So Many Questions
It’s likely that many of us know someone who is directly affected by these issues. Whether it’s someone you barely know or are very close to, you may have questions:
- What should I do or say about my concerns?
- Will my actions put either of us at risk?
- Can I do anything to help before the situation becomes violent?
How to Be Supportive
Try not to rush the survivor into making decisions and instead provide a non-judgmental listening ear. Providing a safe space for someone processing what has happened or is happening can often be more valuable than other actions.
Let the survivor know you are there and support them.
Give the survivor the authority to make their own decisions and choices about what to do currently and moving forward.

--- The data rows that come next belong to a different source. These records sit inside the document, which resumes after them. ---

Approximate values: calculated results with some random noise added.

In approximate DFT-r2SCAN, the max. ETS over solute jumps associated with diffusion of cadmium-site beryllium via cadmium vacancies in cadmium telluride (q = -2) (remark: The lowest form's or the saddle's largest moves, in the smaller cell and then in HSE06, add up to over 0.8 Å, so HSE06's value is less sure) is about 0.90 eV.
For diffusion of iridium-site rhenium via iridium vacancies in iridium, approximate DFT-r2SCAN gives the max. ETS over solute jumps as about 3.4 eV.
At the approximate DFT-r2SCAN level, the max. ETS over solute jumps for diffusion of tantalum-site copper via tantalum vacancies in tantalum nitride (P-6m2, WC-type) (remark: 2 of the search's elastic bands or relaxations gave no result, which could hide a lower path) is about 0.8 eV.
In the case of diffusion of cadmium-site indium via cadmium vacancies in cadmium telluride (q = -1), the max. ETS over solute jumps from approximate DFT-HSE06 is 1.6 eV.
Approximate DFT-r2SCAN puts the max. ETS over solute jumps for diffusion of oxygen-site nitrogen via oxygen vacancies in silica (P3_221, α-quartz, q = -1) (remark: At the highest saddle the closed shell isn't the lowest electronic state) at about 4.19 eV.
Result for diffusion of zirconium-site magnesium via zirconium vacancies in zirconia (P2_1/c, monoclinic, q = -6) (remark: The guest and the vacancy have formal charges of one sign, so they may repel, and be kept together only by the definition), approximate DFT-HSE06 level, max. ETS over solute jumps: 1.40 eV.
With exchange and correlation described by approximate DFT-r2SCAN, the max. ETS over solute jumps for diffusion of gallium-site magnesium via gallium vacancies in gallium antimonide (q = -4) (remark: The guest and the vacancy have formal charges of one sign, so they may repel, and be kept together only by the definition; In r2SCAN a form with the empty site further from the guest, or the host further rearranged, lies up to 0.1 eV below the lowest compact form; The r2SCAN search in 128 sites also met a path whose top is at only about 1.6 eV) is about 1.07 eV.
The short answer is that the approximate DFT-HSE06 max. ETS over solute jumps for diffusion of cadmium-site aluminum via cadmium vacancies in cadmium telluride (q = -1) is about 2.01 eV.
In approximate DFT-HSE06, the max. ETS over solute jumps associated with diffusion of indium-site zirconium via indium vacancies in indium phosphide (q = -2) is 1.27 eV.
The table lists the approximate DFT-r2SCAN max. ETS over solute jumps for diffusion of titanium-site zirconium via titanium vacancies in titanium carbide (Fm-3m, rock-salt) (remark: The C atoms round a vacancy of Ti can bond to each other in many ways, of which a search meets only some) as 5.47 eV.
This section concerns diffusion of copper-site titanium via copper vacancies in copper, whose max. ETS over solute jumps in approximate DFT-r2SCAN is about 0.6 eV.
The approximate DFT-r2SCAN data give the max. ETS over solute jumps for diffusion of oxygen-site sulfur via oxygen vacancies in titanium dioxide (P4_2/mnm, rutile, q = +2) as about 0.05 eV.
The max. ETS over solute jumps that approximate DFT-r2SCAN assigns to diffusion of tantalum-site magnesium via tantalum vacancies in tantalum (Im-3m, bcc) is 1.05 eV.
System: diffusion of oxygen-site nitrogen via oxygen vacancies in YAG (Ia-3d, garnet, q = +1); functional: approximate DFT-r2SCAN; max. ETS over solute jumps: about 0.88 eV.

Rough figures, taken from calculations and perturbed at random

[approximate HSE06] 2H-WS2 in P63/mmc, N in place of one S atom: transition level below conduction band (0/-1) = 1.59 eV
[approximate HSE06] silicon, substitutional zinc on the silicon sublattice beside antimony substituting for silicon: E_B (neutral) = 2.06 eV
Machine-learning estimates, not calculations

| Formula | Theory | Remark | Work of separation [J/m²] |
|---|---|---|---|
| Pnma SrGd2O4(001) on P-3m1 Pr2O2S(0001) | surrogate r2SCAN+rVV10 | - | 1.07 |
| monoclinic Cu$_2$GeS$_3$(010) covered by vacancy-ordered double perovskite Cs$_2$ZrCl$_6$(110) | surrogate r2SCAN+rVV10 | - | 0.27 |
| monoclinic TaSb$_2$(20$\bar{1}$) covered by hexagonal Ru(0001) | surrogate r2SCAN+rVV10 | - | 2.96 |
| cubic BaZrO$_3$(100) covered by cubic NaBr(100) | surrogate r2SCAN+rVV10 | - | 0.95 |
| rhombohedral CaCO$_3$(10$\bar{1}$1) covered by hexagonal WC(11$\bar{2}$0) | surrogate r2SCAN+rVV10 | this method failed a lab check: work of separation | 0.9 |
| δ-Ni$_2$Si(001) covered by tetragonal Pd$_4$S(001) | surrogate r2SCAN+rVV10 | - | 4.36 |
| P42/nmc ZrO2(100) on P-3m1 BaMg2P2(0001) | surrogate r2SCAN+rVV10 | - | 1.75 |
| cubic V$_3$Si(100) covered by orthorhombic IrSi(101) | surrogate r2SCAN+rVV10 | - | 4.46 |
| TaN(10$\bar{1}$0) [P$\bar{6}$m2] covered by fcc Al(100) | surrogate r2SCAN+rVV10 | - | 2.77 |
| monoclinic TaSb$_2$(20$\bar{1}$) covered by L10 MnPt(101) | surrogate r2SCAN+rVV10 | - | 2.23 |
| CaCu5-type YCo$_5$(0001) covered by TaN(10$\bar{1}$0) [P$\bar{6}$m2] | surrogate r2SCAN+rVV10 | - | 3.06 |
| orthorhombic La$_3$TaO$_7$(110) covered by orthorhombic Ag$_3$PS$_4$(010) | surrogate r2SCAN+rVV10 | - | 0.81 |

Your role can be to help in this process rather than making decisions for them.
Safety is a key consideration when attempting to offer help and support. If the survivor you are speaking to does not feel safe or needs to explore safety options, yourself or the survivor can contact SAPA or another resource to discuss options. If there is immediate danger, call 911.

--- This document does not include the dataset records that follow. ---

All values below are estimates from a machine-learned model of what the named method would give, not calculations or measurements. Some random noise has been added.

We report the ML-HSE06 pair binding energy for neutral pair from neutral constituents (positive means attraction) for antimony on the hafnium site paired with a vacancy on the oxygen sublattice in hafnium zirconate (Pc, monoclinic, an ordered alloy) as 1.20 eV.
Based on ML-r2SCAN+rVV10, the work of separation after relaxation for the Ir(111)/B-terminated VB2(0001) interface with 3.7 F atoms per square nanometre (remark: this method has passed no lab check, and failed one on pairs that react) is estimated at 1.4 J/m².
For Cu on Si's site next to S on Si's site in zinc-blende SiGe (F-43m, an ordered alloy), the complex binding energy (neutral pair from neutral constituents, positive if bound) at the ML-HSE06 level of theory is about 1.9 eV.
For the relaxed film-substrate work of separation for a layer of Ir(111) on a substrate of RuO2(110) with 1.4e15 atoms/cm² of N sandwiched between them (remark: this method has passed no lab check, and failed one on pairs that react), the ML-r2SCAN+rVV10 value is 0.3 J/m².
Result for a nearest-neighbor Ruᵢ–Cr(La) pair in hexagonal lanthanum sesquioxide (#164), ML-HSE06 level, pair binding energy (neutral pair from neutral constituents, isolated defects minus complex): 2.7 eV.
We consider a scandium substitutional on boron next to the hydrogen interstitial in hexagonal boron nitride, for which the ML-HSE06 pair binding energy for neutral pair from neutral constituents (isolated defects minus complex) is 1.9 eV.
Property: relaxed film-substrate work of separation; system: Sn(100)/NbO(110) with B at 8.0 atoms per nm² between film and substrate (remark: not checked against measurements); ML-r2SCAN value: 1.1 J/m².
The table lists the ML-HSE06 binding energy (positive if they attract) (between neutral defects) for a Ta interstitial neighboring a Mn interstitial in zinc-blende SiGe (ordered alloy phase) as 1.2 eV.
Applied to the gallium–silicon complex (Ga(La)–Si(O)) in A-lanthana, ML-HSE06 gives the binding energy of the complex (> 0 is attractive) for neutral defects as 1.8 eV.
We report the ML-HSE06 binding energy for neutral defects (positive if bound) for the Pd$_{i}$–Sb$_{Al}$ pair in 2H-aluminium nitride as 1.78 eV.

Approximate values: calculated results with some random noise added.

Q: What is the approximate HSE06 with spin–orbit coupling valence-band offset (In0.875Al0.125As0.9375P0.0625 minus InP) for In0.875Al0.125As0.9375P0.0625/InP on InP(110)? A: about 0.56 eV.
Evaluating the valence-band offset (InAs0.4375P0.5625 minus InAs) for InAs0.4375P0.5625/InAs, pseudomorphic on GaSb(001) with approximate HSE06 with spin–orbit coupling gives about 0.01 eV.
If you need the valence-band offset (K0.5Ag0.5NbO3 minus CaHfO3) for K0.5Ag0.5NbO3/CaHfO3, pseudomorphic on SrTiO3(001), approximate dielectric-dependent hybrid with spin–orbit coupling gives about 0.79 eV.
We report the approximate HSE06 with spin–orbit coupling valence-band offset (In0.375Al0.625As0.5625P0.4375 minus InP) for In0.375Al0.625As0.5625P0.4375/InP, pseudomorphic on InP(001) as 0.12 eV.
Here the valence-band offset (Ge minus ZnSe) for Ge/ZnSe, pseudomorphic on Si0.0625Ge0.9375(110) is given by approximate HSE06 with spin–orbit coupling as 1.6 eV.
Based on approximate dielectric-dependent hybrid with spin–orbit coupling, the valence-band offset (β-Al0.75Ga1.25O3 minus β-Al0.5In0.25Ga1.25O3) for β-Al0.75Ga1.25O3/β-Al0.5In0.25Ga1.25O3, pseudomorphic on β-Ga2O3(001) (remark: this method failed a lab check: barrier for holes) is estimated at 0.00 eV.
We consider Al0.875Ga0.125As0.0625P0.9375/GaP, pseudomorphic on GaP(001), for which the approximate HSE06 with spin–orbit coupling valence-band offset (Al0.875Ga0.125As0.0625P0.9375 minus GaP) is about -0.58 eV.
Approximate HSE06 with spin–orbit coupling valence-band offset (Ge minus Si0.21875Ge0.78125) for Ge/Si0.21875Ge0.78125, pseudomorphic on Ge(110): about 0.2 eV.
For a system consisting of Zn0.1875Cd0.8125S/ZnSe, pseudomorphic on GaAs(001), the approximate HSE06 with spin–orbit coupling valence-band offset (Zn0.1875Cd0.8125S minus ZnSe) is -0.58 eV.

To the extent you are able, maintain the survivor’s privacy and do not share their information without their permission.
- If you are a mandated reporter and/or a responsible employee, please look into the appropriate policies and procedures regarding confidentiality pertaining to these issues.
Understand Differences in Healing
No two people cope in exactly the same way and each survivor’s healing process is unique to the individual. Express nonjudgmental support and understand that the healing process is not a time-limited experience.
While feelings of anger are justified, acting on those feelings is not. Seeking revenge may put you and/or the survivor at additional safety risks.
If someone you care about is considering suicide, learn the warning signs, and offer help and support. For more information about suicide prevention please visit the National Suicide Prevention Lifeline
or call 800.273.TALK (8255) any time, day or night.
Don't Forget About Yourself
Concern for others and offering of support can be emotionally, mentally, and physically strenuous. Be kind to yourself, know your limits, and seek support for yourself as needed. SAPA is here for you as well and can provide a safe space to:
- Learn about options and resources for the survivor
- Learn about options and resources for yourself
- Discuss your experiences as a support person & the impact of everything you are experiencing.